What is technical excellence anyway? (probably part 1)

When it comes to doing production in our churches, what is technical excellence really?  Is it the best gear?  The best volunteers?  As close to perfection as possible?

After thinking about my post, “A Clean Stage is a Happy Stage“, I came across another Marty O’Connor classic: Excellence is doing the best with what you have.  This doesn’t say anything about perfection, but simply using what you have currently, and doing your best with it.  This is something we can all do, regardless of what church we are a part of, regardless of the conditions we work under, or the kind of equipment we have.

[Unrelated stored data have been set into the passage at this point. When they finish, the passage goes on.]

Relaxed point defects in YNiIn (P-62m)

Each is one defect in a periodic cell, named by the atoms that it adds and removes. Nearby atoms may have rearranged, and its site needn't be the most stable one. Unless it was free, the lattice is the bulk crystal's, which may come from another functional.

One interstitial H atom (HIn6Ni6Y6), relaxed in r2SCAN with the lattice free:
19
Lattice="-3.7111 -6.4278 0 7.4222 0 0 0 0 7.5915" pbc="T T T"
Ni 3.774 -2.078 1.762
In 1.897 -6.359 1.902
In -2.706 -4.74 1.902
Ni 0.063 -4.221 1.928
In 0.998 -1.563 1.902
Ni -3.648 -6.363 3.793
Y -0.589 -6.415 3.793
Y 2.289 -3.688 3.793
Y 5.911 -2.559 3.793
In 1.897 -6.359 5.683
In -2.706 -4.74 5.683
Ni 0.063 -4.221 5.657
In 0.998 -1.563 5.683
Ni 3.774 -2.078 5.823
Ni -3.648 -6.363 7.588
Y -0.611 -6.324 7.588
Y 2.221 -3.752 7.588
Y -1.422 -2.586 7.588
H 3.774 -2.078 7.588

When I was at Kensington (groan from Willow people, cheer from Kensington people, indifference from everyone else),  I used to look at Willow Creek and think “Sure they can do excellent production.  Look at all the gear they have!”  After coming away from a Willow conference depressed, I started to realize that I could take the equipment I did have and do the best possible job with it.  I could get the most out of it every Sunday.  I could wrap it in duct tape one more week to keep it going until we could afford to replace it.  As a result of this change in perspective, I was able to appreciate that things weren’t perfect, but that we were, in fact, achieving technical excellence on a weekly basis.

Some of us need to release the idea of perfection.  Having a flawless service or event is a honorable goal, but very rarely achievable.  Always trying to be better.  Always learning from mistakes.  Always stretching ourselves to try new ways.  Using what I already have to its fullest potential.  This is the kind of technical excellence I want to shoot for.

  • Chris Thomas

    I don’t understand why you posted the picture of the U2 stage. There’s no mention of it all in the post.

    • wtelliott

      Your mom thought it was technically excellent.